May 23, 2022•522 words
Following up on my blog entry Systemic Improvements to License Preambles , I found that many of my ideas are addressed already in the REUSE guidelines and the SPDX documentation on short identifiers. I was familiar with the SPDX work already, but I didn't focus on it.
On thinking and reading more - this time with explicit awareness of the prior art - some interesting questions remained.
How to contact the developers or copyright holders when there is a need for extended permissions? For example, commercial use of code with a non-commercial license. Right now the email provided with the copyright statement is the default method.
How can I set or get a complete list of copyright holders? The copyright statement in the header only applies to the creator of the project. Each subsequent contributor has their own copyright. Who are they? Were they acting in a personal capacity or did their employer own the rights? If their employer owned the rights, who was it? How can a contributor supply both their own name and their employer? Right now the best approach would be to mine git history for committer identities.
Does the file mix code from different sources, with different copyright holders and license selections? This is particularly relevant to snippets pasted from sources like StackOverflow. There should be a way to mark the beginnings and endings, source, copyright holders, and permissions. Snippets are probably the biggest source of complexity. There should exist a way to verify that copied code is coming from a safe source.

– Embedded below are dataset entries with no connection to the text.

Calculations on the reaction MoO2(acac)2 → C10H13MoO6* + H* (by C-H scission; MoO2(acac)2 = bis(acetylacetonato)dioxomolybdenum) at a full inhibitor layer of (dimethylamino)trimethylsilane (bound by SiMe3(NMe2) → SiC5H14N* + ½ H2; 2.0 per nm²) on clean molybdenum (110) surface (1.54 nm² supercell, gas pressure 10 Pa) with transition-state theory on rev-vdW-DF2//r2SCAN+rVV10 (remark: not checked against measurements; a higher saddle may lie on the way; an unconfirmed saddle; the inhibitors move aside, over an unknown barrier; with estimated vibrations) yield a log10(r_net / s⁻¹) per site at 150 °C, competing reactions neglected of 4.2, a log10(r_net / s⁻¹) per site at 250 °C, competing reactions neglected of 4.1 and a log10(r_net / s⁻¹) per site at 350 °C, competing reactions neglected of 4.1.
Calculations on a Zr substitutional on Si in alpha-trisilicon tetranitride [P31c] (Wyckoff position 6c, coordinated by 4 N at an average distance of 1.74 Å) with r²SCAN (remark: this charge state isn't settled) yield a d_min(Zr–N), q = +1 of 1.99 Å and a distance of the Zr atom from the lattice site, charge +1 of 0.15 Å.
Calculations on the band of the O-H stretch of hydrogen-bonded OH bonded to Si (the higher in wavenumber of 2 such; one mode per cell) at the reacting site after the step O-H* + SiH3(NiPr2) → O-SiH3* + HNiPr2 on amorphous SiO2 with 4.1 OH per nm² (1.5 nm² cell) with GGA-PBEsol (remark: not checked against measurements; one small patch, and a learned potential made the glass; the product may have lower forms; rough, from few k-points) yield an IR intensity per cell summed over both in-plane directions of 860 km/mol.
Calculations on a pair of neutral Si and Os atoms in vacuum (spin-polarized (unrestricted), lowest state found) with scalar-relativistic r2SCAN yield a net number of unpaired spins at a separation of 0.6 Å of 2, a net number of unpaired spins at a separation of 0.7 Å of 2, a net number of unpaired spins at a separation of 0.8 Å of 2, a net number of unpaired spins at a separation of 0.9 Å of 0.00, a net number of unpaired spins at a separation of 1 Å of 0.00 and a net number of unpaired spins at a separation of 1.1 Å of 0.00.
Calculations on the band of the antisymmetric Si-C stretch of CH3 bonded to Si (mixed with the rock of CH3 bonded to Si; one mode per cell) at the reacting site after the step O-H* + SiMe3(NMe2) → O-SiMe3* + HNMe2 on hydroxylated monoclinic ZrO2(-111), with 4.5 bridging OH per nm² (1.3 nm² cell) with rev-vdW-DF2 (remark: not checked against measurements; the product may have lower forms) yield an IR intensity per cell with the field normal to the surface of 0.0 km/mol.
Calculations on the gas-phase dissociative ionization e⁻ + nPrSH → C2H5⁺ + CH2SH + 2 e⁻ (parent molecule: 1-propanethiol) with PBE0-D3(BJ)//ωB97X-D3(BJ) (remark: not checked against measurements) yield a 0 K thermochemical limit for the reaction of 11.52 eV.
Calculations on a N substitutional on O next to a H interstitial in ZnO (zinc monoxide) (charge 0, Cs symmetry, local vibrational mode: the highest of 3, mainly a stretch of N-H) with HSE06 at r2SCAN's lattice yield a harmonic vibrational wavenumber of 3363 cm⁻¹.
Calculations on TiBr₄* + H* → TiBr₃* + HBr* on the Si-terminated C49-TiSi₂(021) surface (lattice parameters a < c < b) with harmonic transition-state theory on optB88-vdW//rev-vdW-DF2 (remark: the same calculation in rev-vdW-DF2 missed its lab check on barriers; probably too high; only an estimate, as no saddle converged) yield a common logarithm of the rate constant of the forward reaction in s⁻¹ per site, at 200 °C and unit coverages of 6.4, a common logarithm of the rate constant of the forward reaction in s⁻¹ per site, at 300 °C and unit coverages of 7.9 and a common logarithm of the rate constant of the forward reaction in s⁻¹ per site, at 400 °C and unit coverages of 8.9.
Calculations on gaseous FeCp(OH) (name: (cyclopentadienyl)(hydroxo)iron) with binary-encounter-Bethe (BEB) theory on Hartree-Fock orbitals with an ωB97M-V threshold (remark: not checked against measurements; its ionization threshold is unsure; Hartree-Fock's electronic state may differ from DFT's) yield a maximum total electron ionization cross section σ_max of 15.2 Å² and an electron energy at the peak of the ionisation cross section of 82 eV.
With LAK on r2SCAN geometries, we obtain for a Ga atom (neighbours O at 1.85, 1.93, 1.93, 1.96 and 2.09 Å; nearest metal Zn at 3.04 Å; 2.68 Å from the defect) at interstitial H (charge +1; as a hydroxyl; nearest metals In at 2.5 Å, Ga at 2.6 Å, Ga at 2.7 Å, Zn at 2.7 Å and In at 3.0 Å) in amorphous InGaZnO₄ (remark: such values missed their lab check; a learned potential made the glass) a ⁷¹Ga quadrupole coupling C_Q (eQV_zz/h) of 17.5 MHz and a quadrupolar asymmetry parameter η_Q of 0.36.
With ωB97M-V//ωB97X-D3(BJ), we obtain for the gas-phase unimolecular decomposition of the SiCl₂BrI cation to SiCl₂I + Br⁺ (remark: not checked against measurements) a D(0 K) of 5.72 eV.
Calculations on the gas-phase dissociative ionization e⁻ + SiF(SH) → SiF + SH⁺ + 2 e⁻ with PBE0-D3(BJ)//ωB97X-D3(BJ) (remark: not checked against measurements) yield a 0 K thermochemical limit for the reaction of 14.08 eV.
With HSE, we obtain for interstitial O in amorphous In-Ga-Zn oxide (In:Ga:Zn = 2:1:1) (at a site where it rests at charge 0 as a peroxide ion, with O bonded to In at 2.25 Å, In at 2.34 Å, and O bonded to In at 2.23 Å, In at 2.29 Å, In at 2.30 Å) (remark: a learned potential made the glass; not checked against measurements, and a related check on crystals missed; a single hole may be bound too weakly; one site in one model; a lower form of another sort isn't counted) a correlation energy U of -0.81 eV.
With HSE, we obtain for a H interstitial in zincblende zinc monosulfide (most stable configuration of each charge state) (remark: not checked against measurements) a thermodynamic transition level ε(+1/-1) relative to the valence band maximum at a hydrostatic volumetric strain of -1.5% of 2.218 eV, a thermodynamic transition level ε(+1/-1) relative to the valence band maximum at a hydrostatic volumetric strain of +1.5% of 2.292 eV, a (+1/-1) transition level above the valence band maximum under +2% biaxial (001) in-plane strain, for the lowest-energy orientation of 2.209 eV, an ε(+1/-1) − E_VBM for the lowest-energy orientation under [110] uniaxial stress at -1% strain of 2.202 eV and an ε(+1/-1) − E_VBM for the lowest-energy orientation under [110] uniaxial stress at +1% strain of 2.243 eV.
With transition-state theory on HSE06-D3(BJ)//r2SCAN+rVV10 with a CCSD(T) cluster correction, we obtain for the etch step (*Si)(*SiH)SiF2 + HF(g) + NH3(g) → (*Si)SiF3 + *SiH2 + NH3(g) (HF breaking the Si-Si chain bond, with NH3 as the proton's relay; once the site has reacted with 1 HF) on H-terminated Si(110) (one H per surface Si atom) (periodic slab with a lateral area of 1.25 nm²) (remark: r2SCAN+rVV10 missed its lab check on barriers) a log10 of the rate constant of crossing the barrier in s⁻¹ (from an intermediate, 25 °C) of 1.5, a log10 of the rate constant of crossing the barrier in s⁻¹ (from an intermediate, 250 °C) of 6.6 and a log10 of the rate constant of crossing the barrier in s⁻¹ (from an intermediate, 600 °C) of 9.4.
Calculations on atomic O adsorbed on fluorinated hexagonal La2O3(0001), with 15.0 F per nm² (θ = 0.83 nm⁻²) with r2SCAN+rVV10 (remark: the clean slab may have lower forms; one of several forms of this termination; the surface is metastable, as it has a lower form; a bond of the surface opens) yield a distortion energy of the surface on adsorption of 1.37 eV, an interaction term of the adsorption energy, with adsorbate and surface in their deformed geometries of -4.22 eV, a nonlocal vdW term of the adsorption energy of -0.09 eV, a change in zero-point energy upon adsorption of 0.08 eV and an ω_max of the adsorbate (harmonic) of 879 cm⁻¹.
With r2SCAN ΔSCF, we obtain for an aluminum–nitrogen divacancy in AlN (aluminium nitride) (charge -2, atom: Al with 4 N at 1.78 to 1.92 Å, 3.1 Å from the defect) (remark: such values missed their lab check, which had only other elements) an Al 2p binding energy shift with respect to the pristine bulk of -1.39 eV, an initial-state term of ΔE_B(Al 2p) (defective minus perfect crystal) of -1.37 eV and a final-state term of the Al 2p CLS (referenced to the defect-free bulk) of -0.02 eV.
With r2SCAN+rVV10, we obtain for the reaction aniline → NHPh* + H* (by N-H scission) on clean NiAl(110) (lateral cell area: 0.92 nm²) (remark: this method missed its lab check on barriers) a reaction barrier from the adsorbed state of 1.08 eV and a TS energy relative to separated reactants of -0.02 eV.
Calculations on an O atom (bonded to 1 Ga and 2 Zn; to 1 Ga and 3 Zn without the defect; 2.60 Å from the defect) at an O vacancy (charge +2; the missing O was bonded to 1 In, 1 Ga and 2 Zn; nearest metals Zn at 2.0 Å, Zn at 2.3 Å, In at 2.6 Å, Ga at 2.6 Å and In at 3.3 Å) in amorphous indium gallium zinc oxide with an atomic ratio of In:Ga:Zn = 3:1:2 with HSE06 on r2SCAN geometries (remark: such values missed their lab check; a learned potential made the glass; the sign means little, as η is near 1) yield a C_Q (e²qQ/h) of ¹⁷O of -4.37 MHz.
With r2SCAN+rVV10, we obtain for pyrrole adsorbed on bare RuO2(110) (not dissociated, surface concentration 0.85E14 cm-2) (remark: the slab's magnetism is unchecked; the slab's magnetism is probably much exaggerated) a total Bader charge summed over the adsorbate atoms, net of nuclear charge of 1.23 e, a ΔΦ of -1.35 eV and a modulus of the adsorbate's Hirshfeld-projected spin magnetic moment of 0.00 Bohr magnetons.
Calculations on L10 TiGa [P4/mmm] ((101) top surface, current in that plane and perpendicular to [010], single crystal with fully diffuse surfaces) with r2SCAN + a Boltzmann size-effect model (remark: not checked against measurements; its bulk resistivity comes from a calculation that missed its lab check) yield a thin-film resistivity at 295 K and 5 nm thickness of 34.4 μΩ-cm, a thin-film resistivity at 295 K and 10 nm thickness of 27.5 μΩ-cm and a thin-film resistivity at 295 K and 20 nm thickness of 23.9 μΩ-cm.
Calculations on Mg on Ga's site at the intrinsic stacking fault on (111) in GaSb [F-43m] (charge -1) with r²SCAN (remark: not checked against measurements) yield a dopant segregation energy at the site closest to the fault plane, taken from the side of the polar fault with the lower dopant energy, negative values meaning segregation is favored of -0.027 eV.
Calculations on Asᵢ diffusion in GaP (gallium monophosphide) (path: the lowest for long-range travel, charge -1) with r²SCAN (remark: a rival form or path lies close; not checked against measurements) yield a lowest eigenvalue of the saddle-point elastic dipole tensor relative to the orientation-averaged ground state (positive for lattice expansion) of -10.0 eV, an intermediate principal value of the saddle-point elastic dipole tensor relative to the orientation-averaged ground state (positive = expansive) of 4.4 eV and a ΔP_max, largest principal elastic dipole of the transition state after subtracting the orientation-averaged ground-state dipole (positive for dilatation of the crystal) of 4.5 eV.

Where is the repo or canonical source on the internet for this file? It might have a tag to identify the source. If you look at the human-visible footer for my transcription of this folk song, you'll notice "Original Musescore file at ...github URL."
How can this file be identified uniquely? How can I get an identifier that persists across modifications, copies, forks, and hosts? A simple solution is a random number embedded in the file at the time of creation.
When I change the license of third-party code, should I record and publish the licensing history? This would apply when the original license permits relicensing. For example, MIT can be converted to Apache 2.0, as far as I understand.
When is it ok to modify the syntax (but not semantics) of license statements (in whatever format)? Can you convert a long license statement such as the classic GPL 1.0 blurb to the equivalent shortform SPDX identifier? Can an SBOM tool that attempts to identify the license on each file save its conclusions into the file? Is there a way to mark such output as tentative?
Should the header be "Copyright", “copyright”, "(c)", "©" or nothing? A single canonical answer is the best path. Ambiguity is bad. A simple solution is a messaging campaign to standardize on just one marker.
Is there a machine-friendly way to mark unlicensable content like generated files? A simple solution is a new license blurb and short-form identifier saying something like "This file contains uncopyrightable information."